In the course of writing my first web application for CPCC, I, in my inexperience and ignorance, created data types in my application, and the associated database tables, for things that I thought would live in my database.
As it turns out, I they were things that were actually stored in a mythical external database I don't have access to yet. All well and good, except I wrote well over a thousand lines of code assuming that everything would be in one database. I had code like so (object names changed to prevent the identity of the application, so I can pretend it's really cool and secret, while in reality it's pretty mundane (but still cool to code!)):
- genie = classes.Genie.get_by(name = str(genie_name))
- tall = classes.BottleType.get_by(name = "Tall")
- bottle = classes.Bottle(type = tall)
- genie.bottle = bottle
- genie.save()
- mappers.ctx.current.flush()
This was all well and good when Genie and Bottle where stored in the same database.
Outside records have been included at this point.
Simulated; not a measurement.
{"formula": "BaS2O7", "space_group": "P-1", "property": "orbital make-up of the electronic states", "method": {"name": "r²SCAN, with Löwdin's projections of the states", "program": "our DFT code", "known_error": "In our tests on 61 crystals, our DFT code and VASP agreed within 0.05 eV on a centre and 1 point on a share nine times in ten, but another choice of orbitals often changes a share by 10 to 60% of itself, and typically moves a centre by 0.1 eV, or by 0.3 for an early metal's d and 0.7 for a metal's p."}, "notes": ["Our DFT code projects the states on free atoms' orbitals, made orthogonal by Löwdin's method, and our own script averages over energy, so counts and shares are approximate.", "A shell's centre is the mean energy of the middle 80% of its filled states, over all its element's atoms, and its marks are the means around their 10% and 90% points. Its count includes its share of the bonds, so a formally empty shell has one too.", "Energies are from the valence-band top, and states are counted down to −12 eV, or −17 for Ba 5p. A shell may have gaps between its marks, so its centre is a mean and needn't be a level. Weight in a distant band can pull a mark far out, and the centre too.", "The shares of the highest filled and the lowest empty state are means over any states that are degenerate with them. Those within 0.3 eV can differ, since a flatter band nearby can outweigh that state.", "The empty d shell of Ba is projected on for the shares, and not for the counts.", "The d shell of Ba is wide enough to take in part of the neighbours' states, so its weight in the filled states can be too high.", "These states are calculated without spin–orbit coupling, which would split Ba 5p.", "The remaining notes are on the crystal's structure and ground state.", "The gap in r²SCAN is typically 20 to 30% too narrow, by our tests."], "caution": "Some of these results are doubtful; see the notes after them.", "structure": {"cell": {"a": 5.202, "b": 8.038, "c": 10.257, "alpha": 99.65, "beta": 103.44, "gamma": 108.95}, "sites": [["Ba", "1a", 0, 0, 0], ["Ba", "1h", 0.5, 0.5, 0.5], ["S", "2i", -0.007, 0.6942, 0.2783], ["S", "2i", 0.1703, 0.6917, 0.7803], ["O", "2i", 0.0018, 0.8039, 0.18], ["O", "2i", 0.195, 0.2939, 0.6408], ["O", "2i", -0.1075, 0.7036, 0.7744], ["O", "2i", 0.1736, 0.5161, 0.8345], ["O", "2i", 0.2658, 0.6976, 0.3536], ["O", "2i", 0.2116, 0.6646, 0.6448], ["O", "2i", 0.3993, 0.8399, 0.8903]], "relaxed_in": "r²SCAN", "starting_structure": "a guess, made by putting other elements into another crystal's structure, and relaxing or resizing it with learned potentials"}, "values": {"filled_shells": {"Ba 5p": {"electrons_per_atom": 6.0, "centre_eV": -10.39, "lower_mark_eV": -10.9, "upper_mark_eV": -8.5}, "S 3p": {"electrons_per_atom": 1.3, "centre_eV": -6.37, "lower_mark_eV": -10.7, "upper_mark_eV": -3.7}, "O 2p": {"electrons_per_atom": 4.9, "centre_eV": -3.0, "lower_mark_eV": -7.1, "upper_mark_eV": -0.7}}, "shares_within_0.3_eV_of_the_valence_band_top_percent": {"O 2p": 98, "Ba 5d": 1, "the rest": 1}, "shares_within_0.3_eV_of_the_conduction_band_bottom_percent": {"Ba 5d": 12, "O 2p": 10, "S 3p": 6, "the rest": 72}, "shares_of_the_highest_filled_state_percent": {"O 2p": 99, "the rest": 1}, "shares_of_the_lowest_empty_state_percent": {"Ba 5d": 9, "O 2p": 8, "S 3p": 4, "the rest": 78}}, "ground_state": {"method": "r²SCAN", "program": "our DFT code", "energy_above_hull_meV_per_atom": 14, "magnetic_order": "none"}, "notes_on_the_results": {"notes": ["What a shell has below the lowest energy that is counted, as in the 2s bands of N, O and F, is left out, so its count can be short. That limit may run through a band here, so the marks and centres of S 3p may depend on it.", "The highest energy at which Ba 5p holds most of the states is −10.00 eV, and the next band begins 1.50 eV above that.", "The rest of the states lies in shells that aren't named, such as most elements' outer s, or in no orbital, as between the atoms. At the conduction-band bottom it is so large that the named shells are a poor description. Most metals' empty p shells aren't projected on, so their neighbours' counts and shares take in part of that weight.", "The remaining notes are on the crystal's structure and ground state.", "The crystal's relaxation moved far from the starting structure."]}, "run_times": {"this_property": ["Our DFT code, r²SCAN single point with density of states, 2 runs (20 atoms, 60 k-points, 576-point k-mesh for the density of states): 57 s each on 16 vCPUs (AMD EPYC).", "Of these, the runs added for the analysis of the shells (methods run: r²SCAN) used 15 vCPU-minutes.", "Of these, the runs added for the analysis of the band edges (methods run: r²SCAN) used 15 vCPU-minutes.", "A calculation may also rest on runs that weren't added for it."]}}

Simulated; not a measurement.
{"formula": "WTe2", "space_group": "P6_3/mmc", "property": "refractive index and optical absorption", "method": {"name": "r²SCAN+rVV10 by independent particles, moved to HSE06's gap, without excitons, local fields, phonons or spin–orbit coupling", "program": "dft", "known_error": "In our tests on 54 crystals with direct gaps over 1.2 eV, it missed the refractive index measured below the gap by 3% on average, while Abbe numbers were about a quarter too high, and absorption near the edge was often only half the measured."}, "notes": ["Local fields would lower the index and the absorption most for light polarised perpendicular to its layers. In our tests on four layered semiconductors, that index less the one within the layers was 0.2 to 0.6 too high, so a large birefringence may be half the real one, and a small one many times too small or of the wrong sign. If p, d or f levels of W and Te form a band edge, spin–orbit coupling mixes them, which can shrink the spread between polarisations.", "The onsets share the error of HSE06's gap. In our tests on 150 semiconductors to which it gave 1 to 4 eV, HSE06 missed the measured gap by 0.3 eV on average, and was up to about 1 eV too narrow in ionic ones.", "The remaining notes are on the crystal's structure and ground state.", "A real form can lie above another if it is made at high pressure or temperature. DFT can also misrank two forms, as r²SCAN puts rutile above anatase, and hcp Co above bcc.", "Without spin–orbit coupling, a narrow gap in r²SCAN+rVV10 of a compound of Sb, Te, Hg or Tl can be too wide as well as too narrow.", "With spin–orbit coupling a gap in r²SCAN+rVV10 is usually too narrow, so it needn't be nearer the real one than the gap without."], "caution": "Some of these results are doubtful; see the notes after them.", "values": {"refractive_index_at_long_wavelengths": 3.77, "electronic_permittivity": 14.2, "refractive_index_at_589_nm": 4.49, "refractive_index_at_589_nm_by_polarisation": {"across c": 4.83, "along c": 3.8}, "birefringence_at_long_wavelengths": 0.746, "birefringence_at_589_nm": 1.033, "abbe_number": null, "onset_of_direct_absorption_at_1_per_μm_eV": 1.36, "onset_above_band_gap_eV": 0.12, "onset_of_direct_absorption_at_10_per_μm_eV": 1.61, "direct_absorption_at_589_nm_per_μm": 22, "efficiency_of_an_ideal_solar_cell_0.5_μm_thick_by_direct_absorption_percent": 29.5}, "structure": {"cell": {"a": 3.539, "c": 14.211}, "sites": [["W", "2c", "1/3", "2/3", 0.25], ["Te", "4f", "1/3", "2/3", 0.6234]], "relaxed_in": "r²SCAN+rVV10", "starting_structure": "a calculated one from the Materials Project"}, "ground_state": {"method": "r²SCAN+rVV10", "program": "dft", "energy_above_hull_meV_per_atom": 30, "magnetic_order": "none"}, "notes_on_the_results": {"notes": ["Every transition is moved up by 0.29 eV, which makes the least direct gap 1.36 eV, as in HSE06. The band gap in HSE06 is 1.24 eV, and without phonons nothing is absorbed between the two.", "The transition across r²SCAN+rVV10's least direct gap, at K, is allowed: its Kane energy 2|p|²/m is 2.2 eV, as a mean over polarisations (3.4 across c and 0.00 along c). That is summed over the 2 transitions within about 0.03 eV of the lowest.", "Some polarisation reaches 1 per μm at 1.36 eV, and at 1.88 eV all of them do, a spread of 0.52 eV. By axis, it is first reached at 1.36 eV across c and 1.88 eV along c.", "Up to 8 eV, the mean ε₂, smoothed, has 5 peaks, of which the lowest in energy and the most prominent are 15 at 2.7 eV, 16 at 3.4 eV, 18 at 4.7 eV and 14 at 5.5 eV.", "Light of 589 nm lies above the direct gap, so the index there is the real part of a complex one, which we haven't tested and which can change fast with the wavelength. The mean index rises by 0.0242 from 656 to 486 nm, for an Abbe number of 143.9, which doesn't count, since the crystal absorbs at or near those wavelengths.", "Sunlight (AM1.5G) offers 37.9 mA/cm² above the band gap of 1.24 eV, of which a film 500 nm thick on a mirror, with no reflection at its front, absorbs 33.9. With only the radiative loss of a perfect absorber with that gap, a film's efficiency would be 29.5%.", "Spin–orbit coupling, which is left out, narrows the least direct gap by 0.31 eV, and may move the onsets by as much. A solar cell's efficiency could be far from this one.", "The remaining notes are on the crystal's structure and ground state.", "The crystal lies 30 meV per atom above another structure of this formula, one from the Materials Project in space group Pmn2_1."]}, "run_times": {"this_property": ["HSE06 single point with band energies (6 atoms, 128 k-points, bands at 2 k-points): 43 s on 16 vCPUs (Intel Xeon).", "r²SCAN+rVV10 single point with independent-particle optics, 2 runs (6 atoms, 128 k-points): 9 s (1 k-point for the optics, 20 empty bands) and 2.8 min (39 empty bands) on 4 vCPUs (AMD EPYC).", "Together these used 23 vCPU-minutes."]}}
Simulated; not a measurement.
{"formula": "V6CrGa", "space_group": "Amm2", "property": "orbital make-up of the electronic states", "method": {"name": "r²SCAN, with Löwdin's projections of the states", "program": "our DFT code", "known_error": "In our tests on 61 crystals, our DFT code and VASP agreed within 0.05 eV on a centre and 1 point on a share nine times in ten, but another choice of orbitals often changes a share by 10 to 60% of itself, and typically moves a centre by 0.1 eV, or by 0.3 for an early metal's d and 0.7 for a metal's p."}, "notes": ["Our DFT code projects the states on free atoms' orbitals, made orthogonal by Löwdin's method, and our own script averages over energy, so counts and shares are approximate.", "A shell's centre is the mean energy of the middle 80% of its filled states, over all its element's atoms, and its marks are the means around their 10% and 90% points. Its count includes its share of the bonds, so a formally empty shell has one too.", "Energies are from the Fermi level, and states are counted down to −17 eV. A shell may have gaps between its marks, so its centre is a mean and needn't be a level. Weight in a distant band can pull a mark far out, and the centre too.", "Densities of states are of both spins, and are converged to about 5%, except beside narrow peaks and in dips. Those at the Fermi level are averaged over about 0.1 eV, so beside a steep edge they take in its tail.", "The rest of the states lies in shells that aren't named, such as most elements' outer s, or in no orbital, as between the atoms. Most metals' empty p shells aren't projected on, so their neighbours' counts and shares take in part of that weight.", "The remaining notes are on the crystal's structure and ground state.", "r²SCAN puts the magnetic metals Cr, Fe and Co too low in energy beside many of their compounds, so one that has been made can seem unstable, most of all where that element is among its competing phases."], "caution": "The crystal's structure or ground state is in some doubt; see the notes after the results.", "values": {"filled_shells": {"V 3d": {"electrons_per_atom": 4.0, "centre_eV": -1.46, "lower_mark_eV": -3.2, "upper_mark_eV": -0.3}, "Cr 3d": {"electrons_per_atom": 5.2, "centre_eV": -1.61, "lower_mark_eV": -3.1, "upper_mark_eV": -0.5}, "Ga 4s": {"electrons_per_atom": 1.2, "centre_eV": -7.35, "lower_mark_eV": -8.4, "upper_mark_eV": -3.9}, "Ga 4p": {"electrons_per_atom": 2.8, "centre_eV": -2.96, "lower_mark_eV": -4.9, "upper_mark_eV": -0.8}}, "states_at_the_fermi_level_per_eV_per_atom": 1.1, "mean_states_per_eV_per_atom_in_ranges_from_the_fermi_level": {"−1.5 to 0 eV": 1.49, "−0.3 to 0 eV": 1.14, "0 to 0.3 eV": 0.93, "0 to 1.5 eV": 0.8}, "shares_at_the_fermi_level_percent": {"V 3d": 74, "Cr 3d": 11, "Ga 4p": 3, "the rest": 11}, "states_at_the_fermi_level_per_eV_per_atom_of_its_element": {"V 3d": 1.09, "Cr 3d": 0.97, "Ga 4s": 0.034, "Ga 4p": 0.27}}, "structure": {"cell": {"a": 4.146, "b": 5.97, "c": 8.508}, "sites": [["V", "2a", 0, 0, 0], ["V", "2b", 0.5, 0, 0.2548], ["V", "4d", 0, 0.2298, 0.2562], ["V", "4e", 0.5, 0.2446, 0.5051], ["Cr", "2a", 0, 0, 0.512], ["Ga", "2b", 0.5, 0, 0.7578]], "relaxed_in": "r²SCAN", "starting_structure": "a calculated one from the Alexandria database"}, "ground_state": {"method": "r²SCAN", "program": "our DFT code", "energy_above_hull_meV_per_atom": 69, "magnetic_order": "antiferromagnetic", "kind_of_order_is_decided_in_this_method": false}, "notes_on_the_results": {"notes": ["Within 1.5 eV of the Fermi level the density of states, per eV and atom and averaged over about 0.1 eV, is highest (1.95) at −1.00 eV. It stays above half of that from −1.78 to +0.18 eV, which reaches beyond those 1.5 eV. Within 1.5 eV of the Fermi level it is lowest (0.37) at +0.45 eV.", "The remaining notes are on the crystal's structure and ground state.", "Another structure of this formula, one from OQMD in space group Pm-3, lies 36 meV per atom below the crystal.", "The magnetic order is undecided, since the lowest states are too close to rank with confidence. DFT often gives a metal weak moments that the real one lacks, so this one's may not be real."]}, "run_times": {"this_property": ["Our DFT code, r²SCAN single point with density of states (16 atoms, 216 k-points, 1,408-point k-mesh for the density of states, spin-polarised): 7.2 min on 16 vCPUs (Intel Xeon)."]}}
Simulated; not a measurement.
{"formula": "WO3", "space_group": "Pbcn", "property": "point defect", "of": {"defect": "Cl on O's site", "site": ["O", "8d", 0.2181, 0.4948, 0.0122]}, "method": {"name": "r²SCAN supercell at one k-point, searched from several starting structures in PBEsol, corrected for its size, and set against HSE06's band edges", "program": "VASP 6.6.1, with our DFT code for the band edges and the permittivity, and pydefect 0.10.1 for the correction", "known_error": "Twenty donors' levels were 0.15 eV from measured ones on average, but the seven deeper than 0.1 eV were 0.4 off and the worst 1.4; formation energies were 0.5 eV off for Schottky and Frenkel pairs, nearly all in halides, and a like calculation of neutral oxygen vacancies was 0.8 eV off."}, "notes": ["Only the nearest neighbours are listed, so longer bonds may be left out. In such a compound of W, HSE06's gap may be too wide as well as too narrow, and the levels' depths err with it. The edges' error also passes into the formation energies of charged states, and of those with a shallow or localised carrier.", "The remaining notes are on the crystal's structure and ground state.", "A measured crystal that otherwise matches it is reported with a distortion to a lower symmetry, which the calculated one lacks.", "The gap in r²SCAN is typically 20 to 30% too narrow, by our tests."], "caution": "Some of these results are doubtful; see the notes after them.", "values": {"host_band_gap_eV": 2.88, "stable_charges": [1, 0], "further_charges_may_be_stable": true, "transition_levels": [{"charges": "+1/0", "above_valence_band_eV": 2.88, "below_conduction_band_eV": 0.0, "kind": "shallow donor"}], "formation_energy_with_fermi_level_at_valence_band_top_eV": {"+1": -1.72, "0": 1.15}, "formation_energy_with_fermi_level_in_mid_gap_eV": -0.28, "growth_for_these_energies": {"favours_the_defect": "most", "chemical_potentials_from_elements_at_0_K_eV": {"Cl": -1.2, "O": -2.29}, "in_equilibrium_with": ["Cl₂ gas at 1000 K and 1 bar", "solid W₉O₂₆ (structure by analogy)"]}}, "structure": {"cell": {"a": 7.338, "b": 7.769, "c": 7.58}, "sites": [["W", "8d", 0.2482, 0.2181, 0.0279], ["O", "8d", 0.0004, 0.2206, 0.9655], ["O", "8d", 0.2144, 0.2424, 0.2594], ["O", "8d", 0.2181, 0.4948, 0.0122]], "relaxed_in": "r²SCAN", "starting_structure": "a calculated one from the Materials Project"}, "ground_state": {"method": "r²SCAN", "program": "our DFT code", "energy_above_hull_meV_per_atom": 0, "magnetic_order": "none"}, "notes_on_the_results": {"notes": ["Charges from +1 to −1 were calculated, in a supercell of 64 atoms whose images lie 10.5 Å apart. There, at one mean-value k-point, away from Γ, VASP relaxed ten defect structures with PBEsol, and then, with r²SCAN, the best at each charge that the defect held. A relaxation stops, often at its first step in the second functional, once it is predicted to gain under 4 meV more in the first or 8 meV in the second, and that gain is counted. One that runs out of steps may have up to 50 meV left. The size correction (after Kumagai and Oba) uses a static permittivity of 11 to over 200 by axis. Of three sites it is on the one that is lowest at a charge of +1, by 0.23 and 0.61 eV in PBEsol. Its other charges were started only there, and on another site its levels may differ.", "Aligned by the mean electrostatic potential, HSE06's valence-band top lies 0.68 eV below r²SCAN's, and its conduction-band bottom 0.30 eV above r²SCAN's, whose gap is 1.90 eV with the supercell's settings. These values leave out spin–orbit coupling, which narrows the ground state's gap by 0.07 eV. Unless it is said below, a deep level stays put while those edges move, so its depth changes by that edge's shift.", "The level (+1/0) is shallow: no deeper state of its electron was found by a search that began in PBEsol, and a hydrogen-like model with a calculated band mass of 0.42 free-electron masses binds it by under 0.01 eV.", "At a charge of +1, it has 2 W at 2.40 to 2.46 Å and 6 O at 2.75 to 2.91 Å, where O had 2 W at 1.76 to 2.16 Å and 5 O at 2.69 to 2.80 Å, and lies 0.7 Å off the site.", "At a charge of −1 the extra electrons spread widely from each of the search's usual starting structures that settled in PBEsol, whose conduction band lies too low. So four distorted starting structures were relaxed again at a k-point where that band lies 0.39 eV higher. None gave a settled structure with those electrons localised in the gap. A DX centre isn't ruled out.", "Cl₂ and O₂ are taken as no richer than at 1000 K and 1 bar, and all else is at 0 K. With the Fermi level less than 1.72 eV above the valence-band top its energy is below zero, so it would form until it had pushed the Fermi level back."]}, "run_times": {"this_property": ["Our DFT code, HSE06 single point (32 atoms, 3×3×3 k-mesh): 70 s on 16 vCPUs (AMD EPYC).", "Our DFT code, r²SCAN single point with band energies (32 atoms, 54 k-points, bands at 4 k-points): 9 s on 16 vCPUs (AMD EPYC).", "Our DFT code, r²SCAN DFPT Γ-point phonons, permittivity and Born charges with their ground state (32 atoms, 36 k-points, further k-points of its own for the field's response): 3.5 min on 16 vCPUs (AMD EPYC).", "Our DFT code, r²SCAN DFPT Γ-point phonons with their ground state (32 atoms, 128 k-points): 3.9 min on 16 vCPUs (AMD EPYC).", "pydefect, finite-size charge corrections, 11 runs: 2 to 4 s each on 4 vCPUs, summing to 27 s.", "Its runs, timed or not, include those on the perfect crystal, and any on an element, but not those behind its hull of competing phases."]}}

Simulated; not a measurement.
{"formula": "Cu0.625Ag0.375AlTe2", "space_group": "I-42d", "property": "random alloy", "of": {"alloy": "Cu1-xAgxAlTe2", "x": 0.375}, "method": {"name": "r²SCAN+rVV10 on a special quasirandom cell of 96 atoms, at 0 K and without the entropy of mixing; the gap is HSE06's without spin–orbit coupling, self-consistent on one k-point, plus what a dense mesh adds in the end members, and with degenerate band edges averaged", "program": "The DFT code, and icet 4.0 for the arrangement", "known_error": "In our tests on 14 alloys of tetrahedral semiconductors, the gap (with spin–orbit coupling, where that was calculated) was on average 0.2 eV narrower than the measured one (mostly at low temperature); outside the nitrides the bowing was on average 0.1 eV off, and usually too small; and six alloys' interaction parameters lay on average 0.03 eV from those fitted to phase diagrams, usually above."}, "notes": ["A point with no name holds a band edge of an end member, and in the alloy may lie on a valley's slope.", "The gap with spin–orbit coupling is HSE06's, less the 0.15 eV that the coupling takes from the end members' gaps in r²SCAN+rVV10, in proportion.", "The distances are means over each shared site's 4 nearest atoms.", "The formation energy is relative to fcc Cu, fcc Ag, fcc Al and trigonal Te.", "Coordinates of k are in the reciprocal axes of the conventional cell."], "values": {"band_gap_eV": 2.17, "band_gap_with_spin_orbit_eV": 2.02, "gap_type": "direct", "valence_top_at": "Γ", "conduction_bottom_at": "Γ", "gaps_to_the_conduction_edge_at_other_points_eV": {"zone-boundary point k = (0.5, 0.5, 0)": 2.42, "near k = (0.06, 0, 1)": 2.55}, "bowing_at_this_x_eV": 0.18, "end_members_gaps_in_this_structure_eV": {"CuAlTe2": 2.27, "AgAlTe2": 2.12}, "mixing_energy_meV_per_atom": 5.6, "interaction_parameter_eV_per_shared_site": 0.096, "formation_energy_eV_per_atom": -0.392, "density_g_per_cm3": 5.34, "volume_Å3_per_atom": 28.19, "volume_above_vegards_law_percent": -0.1, "mean_nearest_neighbour_distances_Å": {"Cu–Te": 2.58, "Ag–Te": 2.75}}, "structure": {"cell": {"a": 6.121, "c": 12.039}, "sites": [[{"Cu": 0.625, "Ag": 0.375}, "4a", 0, 0, 0], ["Al", "4b", 0, 0, 0.5], ["Te", "8d", 0.252, 0.25, 0.125]], "relaxed_in": "r²SCAN+rVV10", "starting_structure": "one between the relaxed CuAlTe2 and AgAlTe2, both begun in the structure of CuAlTe2, which is a calculated one from the Materials Project"}, "ground_state": {"method": "r²SCAN+rVV10", "program": "dft", "energy_above_hull_meV_per_atom": 6}, "notes_on_the_results": {"notes": ["The structure is the supercell's average, in CuAlTe2's symmetry, and the atoms lie up to 0.20 Å from its sites. A learned potential took the relaxation's first steps, and DFT finished it."]}, "run_times": {"this_property": ["r²SCAN+rVV10 single point, 4 runs (8 atoms): from 4 s (32 k-points) to 13 s (96 k-points) on 4 vCPUs (AMD EPYC), summing to 31 s.", "r²SCAN+rVV10 relaxation (8 atoms, 75 k-points, 5 steps): 21 s on 4 vCPUs (AMD EPYC).", "r²SCAN+rVV10 single point with band energies, 2 runs (8 atoms, 75 k-points): 8 s (bands at 30 k-points) and 10 s (bands at 49 k-points) on 4 vCPUs (AMD EPYC).", "r²SCAN+rVV10+SOC single point with band energies (8 atoms, 32 k-points, bands at 9 k-points): 31 s on 4 vCPUs (AMD EPYC).", "r²SCAN+rVV10+SOC single point with band energies (8 atoms, 32 k-points, with a search for the band edges over many further k-points): 13 s on 16 vCPUs (AMD EPYC).", "The learned potential PET-MAD, first guess at the structure, which DFT may not use (8 atoms): 13 s on 4 vCPUs (AMD EPYC).", "r²SCAN+rVV10 single point, 4 runs (8 atoms): from 9 s (36 k-points, spin-polarised) to 30 s (96 k-points) on 4 vCPUs (Intel Xeon), summing to 72 s.", "r²SCAN+rVV10 relaxation, 2 runs (8 atoms): 11 s (32 k-points, 4 steps) and 27 s (36 k-points, 5 steps) on 4 vCPUs (Intel Xeon).", "r²SCAN+rVV10 relaxation (96 atoms, 2×2×2 k-mesh, 5 steps): 4.6 min on 16 vCPUs (Intel Xeon).", "r²SCAN+rVV10 single point with band energies, 4 runs (8 atoms): from 5 s (36 k-points, bands at 3 k-points) to 18 s (12 k-points, bands at 4 k-points) on 4 vCPUs (Intel Xeon), summing to 54 s.", "r²SCAN+rVV10 single point with band energies (96 atoms, 1 k-point, bands at 7 k-points): 95 s on 16 vCPUs (Intel Xeon).", "The learned potential PET-MAD, relaxations of the shaken end members, with the choice of their supercell (96 atoms): 33 s on 4 vCPUs (Intel Xeon).", "HSE06 single point with band energies, 4 runs (8 atoms, bands at 4 k-points): from 24 s (12 k-points) to 61 s (75 k-points) on 16 vCPUs (Intel Xeon), summing to 2.9 min.", "icet and the learned potential PET-MAD, search for a special quasirandom structure, and its relaxation to start DFT from (96 atoms): 2.3 min on 4 vCPUs (AMD EPYC).", "r²SCAN+rVV10+SOC single point with band energies, 2 runs (8 atoms, 12 k-points, bands at 4 k-points): 50 to 53 s each on 4 vCPUs (Intel Xeon).", "HSE06 single point with unfolded bands (96 atoms, 1 k-point, bands at 3 k-points): 1.7 h on 32 vCPUs (Intel Xeon).", "Together these used 57 vCPU-hours.", "Of these, the runs added for a random alloy's supercell (methods run: r²SCAN+rVV10, a learned potential, HSE06, r²SCAN+rVV10+SOC) used 57 vCPU-hours.", "A calculation may also rest on runs that weren't added for it.", "Its runs, timed or not, include those on its pure end members."]}}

All you needed was a SQLAlchemy mapping, like so (non-working):
- class Bottle(object): pass
- class Genie(object): pass
-
-
- bottle_t = sa.Table(
- "gen_bottle", meta,
- sa.Column("id", sa.Integer, primary_key = True),
- # Whatever other cols, like type_id, name, mod_time, etc
- )
-
- genie_t = sa.Table(
- "gen_genie", meta,
- sa.Column("id", sa.Integer, primary_key = True),
- sa.Column("bottle_id", sa.Integer, sa.ForeignKey("gen_bottle.id")),
- )
-
-
- assign_mapper(ctx, Bottle, bottle_t)
-
- assign_mapper(ctx, Genie, genie_t, properties = {
- 'bottle' : sa.relation(Bottle, backref = "genies"),
- })
And that was how I did my application. But after using genie.bottle everywhere in my code, I showed the code to others, and I found out that Bottle is actually something pulled from another database.
Whoops.
So I get ready to go everywhere in my code and change all the instances of the first example to this:
- genie = classes.Genie.get_by(name = str(genie_name))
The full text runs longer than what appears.